This past Saturday, the weather, and my growing distaste for slogging long hours outdoors - running (shuffling) in single digit temps with double-digit winds - sentenced me to 2.5 hours on the treadmill. Thank goodness for Pandora!
I changed treadmill’s settings, raising it’s incline, increasing its pace, reversing them, checking my heartrate, retying my shoes...Through it all I noticed one channel, CNN, kept playing and playing and replaying coverage, if you will, on the recent high school shooting in Colorado. If there’s one time I was grateful for my driver’s licensed approved near-sightedness this was it. I could see the images and their marketing title of Shooting in Colorado or whatever they titled it for maximum marketing impact. But I couldn’t read their words. Over the 2.5 hours CNN played and played and replayed and did it all over again ‘coverage’ of this tragedy. Pictures and interviews and more interviews with talking head subjects, video from helicopters hovering overhead, photos of the kids waiting outside, speculation of motive, pictures of the shooter...on and on. And on. And on. CNN would cut briefly to another story, then come right back to this ‘coverage.’
Yesterday’s run was a slow run, a long slow run. The pace is what I call conversational. But with only strangers around me and CNN shouting at me to LOOK! LOOK! LOOK! ISN”T THIS HORRIBLE! HERE WE’LL SHOW YOU SOME MORE! I had a conversation about when coverage crosses the line to voyeurism, puerile obsession, confusing news with entertainment and its carefully crafted images and slogans and breathless copy and faux empathy expressed by the ‘newscasters’ whose careers and incomes are built on...entertaining us. The pace of their segments and the content is based on...market research judging our attention spans, how many times can they show the same image before we lose interest...

§ **TASK BRIEF**: According to the excerpt about a treadmill run, which channel kept replaying coverage of the high school shooting in Colorado?

§ **DATA EXTRACT**:
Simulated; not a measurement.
{"formula": "C5H16CrN2O4", "space_group": "P-1", "property": "Bader charges", "method": {"name": "r²SCAN+rVV10, with Bader's analysis of the density", "program": "our DFT code", "known_error": "In our tests on over 100 crystals, our DFT code's and VASP's mean charges of an element differed by 0.01 e in the median, and by about 0.3 e at most, in perchlorates, where our DFT code's match a calculation with all the electrons."}, "notes": ["Sites are numbered by element in the order of the structure's list, and are given only where an element's atoms differ by 0.05 e or more.", "A Bader charge is not an oxidation state: in a salt it's usually smaller, and in an alloy it also counts how the atoms share the space.", "Our own script averages the atoms' charges, and gives any maximum of the density on a bond between two like atoms of a non-metal or metalloid to those atoms.", "The remaining notes are on the crystal's structure and ground state.", "In a crystal of molecules, the gap in r²SCAN+rVV10 was typically 35 to 45% narrower than by G₀W₀ in our tests."], "values": {"mean_charges_e": {"N": -1.18, "H": 0.22, "Cr": 2.17, "C": 0.11, "O": -0.95}, "charges_of_unlike_sites_e": {"H1": 0.04, "H2": 0.51, "H3": 0.5, "H4": 0.51, "H5": 0.01, "H6": 0.52, "H7": 0.51, "H8": 0.51, "H9": 0.02, "H10": 0.06, "H11": 0.08, "H12": 0.03, "H13": 0.03, "H14": 0.04, "H15": 0.07, "H16": 0.03, "C1": 0.09, "C2": -0.07, "C3": 0.3, "C4": 0.29, "C5": -0.05, "O1": -1.03, "O2": -0.86, "O3": -1.0, "O4": -0.93}, "mean_basin_volumes_Å3": {"N": 12.7, "H": 4.7, "Cr": 7.4, "C": 8.0, "O": 17.4}}, "structure": {"cell": {"a": 5.617, "b": 9.031, "c": 9.488, "alpha": 110.02, "beta": 103.26, "gamma": 92.88}, "sites": [["N", "2i", 0.0421, 0.0476, 0.3391], ["N", "2i", 0.1214, 0.4944, 0.8384], ["H", "2i", 0.0093, 0.8519, 1.0027], ["H", "2i", 0.059, 0.0526, 0.661], ["H", "2i", 0.0663, 0.5211, 0.1687], ["H", "2i", 0.1271, 0.1169, 0.4548], ["H", "2i", 0.1174, 0.4026, 0.4888], ["H", "2i", 0.1594, 0.3878, 0.7641], ["H", "2i", 0.1777, 0.0061, 0.2825], ["H", "2i", 0.2172, 0.5116, 0.9519], ["H", "2i", 0.234, 0.3101, 0.0945], ["H", "2i", 0.2398, 0.9501, 0.8475], ["H", "2i", 0.25, 0.822, 0.6614], ["H", "2i", 0.2602, 0.1318, 0.1295], ["H", "2i", 0.2637, 0.49, 0.3833], ["H", "2i", 0.2949, 0.5925, 0.7103], ["H", "2i", 0.3412, 0.7135, 0.9079], ["H", "2i", 0.3568, 0.3168, 0.4125], ["Cr", "2i", 0.4541, 0.7691, 0.2755], ["C", "2i", 0.0055, 0.2736, 0.2397], ["C", "2i", 0.1295, 0.2119, 0.1067], ["C", "2i", 0.1277, 0.8648, 0.7366], ["C", "2i", 0.2039, 0.6347, 0.8038], ["C", "2i", 0.1966, 0.3772, 0.3896], ["O", "2i", 0.2384, 0.2117, 0.6576], ["O", "2i", 0.3256, 0.7996, 0.4162], ["O", "2i", 0.3569, 0.585, 0.1482], ["O", "2i", 0.3823, 0.8973, 0.1918]], "relaxed_in": "r²SCAN+rVV10", "starting_structure": "a measured one from the Crystallography Open Database"}, "ground_state": {"method": "r²SCAN+rVV10", "program": "our DFT code", "energy_above_hull_meV_per_atom": 122, "magnetic_order": "none"}, "notes_on_the_results": {"notes": ["The remaining notes are on the crystal's structure and ground state.", "Its volume ends 5% smaller than in the measured structure from which it began. The calculation leaves out thermal and zero-point expansion."]}, "run_times": {"this_property": ["Our DFT code, r²SCAN+rVV10 single point with Bader charges (56 atoms, 96 k-points): 49 s on 16 vCPUs (Intel Xeon)."]}}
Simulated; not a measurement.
{"formula": "HfF4", "space_group": "I4_1/amd", "property": "orbital make-up of the electronic states", "method": {"name": "r²SCAN, with Löwdin's projections of the states", "program": "our DFT code", "known_error": "In our tests on 61 crystals, our DFT code and VASP agreed within 0.05 eV on a centre and 1 point on a share nine times in ten, but another choice of orbitals often changes a share by 10 to 60% of itself, and typically moves a centre by 0.1 eV, or by 0.3 for an early metal's d and 0.7 for a metal's p."}, "notes": ["Our DFT code projects the states on free atoms' orbitals, made orthogonal by Löwdin's method, and our own script averages over energy, so counts and shares are approximate.", "A shell's centre is the mean energy of the middle 80% of its filled states, over all its element's atoms, and its marks are the means around their 10% and 90% points. Its count includes its share of the bonds, so a formally empty shell has one too.", "What a shell has below the lowest energy that is counted, as in the 2s bands of N, O and F, is left out, so its count can be short.", "Energies are from the valence-band top, and states are counted down to −12 eV. A shell may have gaps between its marks, so its centre is a mean and needn't be a level. Weight in a distant band can pull a mark far out, and the centre too.", "The shares of the highest filled and the lowest empty state are means over any states that are degenerate with them. Those within 0.3 eV can differ, since a flatter band nearby can outweigh that state.", "The rest of the states lies in shells that aren't named, such as most elements' outer s, or in no orbital, as between the atoms. Most metals' empty p shells aren't projected on, so their neighbours' counts and shares take in part of that weight.", "These states are calculated without spin–orbit coupling, which would split Hf 5d.", "The remaining notes are on the crystal's structure and ground state.", "The gap of a halide in r²SCAN is typically 25 to 35% too narrow, by our tests."], "values": {"filled_shells": {"Hf 5d": {"electrons_per_atom": 1.4, "centre_eV": -3.16, "lower_mark_eV": -4.0, "upper_mark_eV": -1.7}, "F 2p": {"electrons_per_atom": 5.5, "centre_eV": -1.91, "lower_mark_eV": -3.7, "upper_mark_eV": -0.5}}, "shares_within_0.3_eV_of_the_valence_band_top_percent": {"F 2p": 98, "Hf 5d": 1, "the rest": 1}, "shares_within_0.3_eV_of_the_conduction_band_bottom_percent": {"Hf 5d": 88, "F 2p": 10, "the rest": 2}, "shares_of_the_highest_filled_state_percent": {"F 2p": 99, "the rest": 1}, "shares_of_the_lowest_empty_state_percent": {"Hf 5d": 95, "F 2p": 4, "the rest": 1}}, "structure": {"origin_choice": 2, "cell": {"a": 6.492, "c": 5.646}, "sites": [["Hf", "4a", 0, 0.75, 0.125], ["F", "16h", 0, 0.0607, 0.1916]], "relaxed_in": "r²SCAN", "starting_structure": "a calculated one from the Open Quantum Materials Database"}, "ground_state": {"method": "r²SCAN", "program": "our DFT code", "energy_above_hull_meV_per_atom": 49, "magnetic_order": "none"}, "notes_on_the_results": {"notes": ["The remaining notes are on the crystal's structure and ground state.", "The crystal's relaxation began in space group I-42d with 10 atoms in the primitive cell, and ended within 0.03 Å of the higher symmetry of space group I4_1/amd.", "The crystal lies 49 meV per atom above another structure of this formula, one built by analogy with a form of ZrF₄, in space group P4_2/m.", "Another structure of this formula, a measured one (COD 1539700) in space group C2/c, lies 43 meV per atom below the crystal."]}, "run_times": {"this_property": ["Our DFT code, r²SCAN single point with density of states (10 atoms, 6×6×6 k-mesh, 13×13×13 k-mesh for the density of states): 18 s on 16 vCPUs (Intel Xeon)."]}}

§ **TASK RESPONSE**: CNN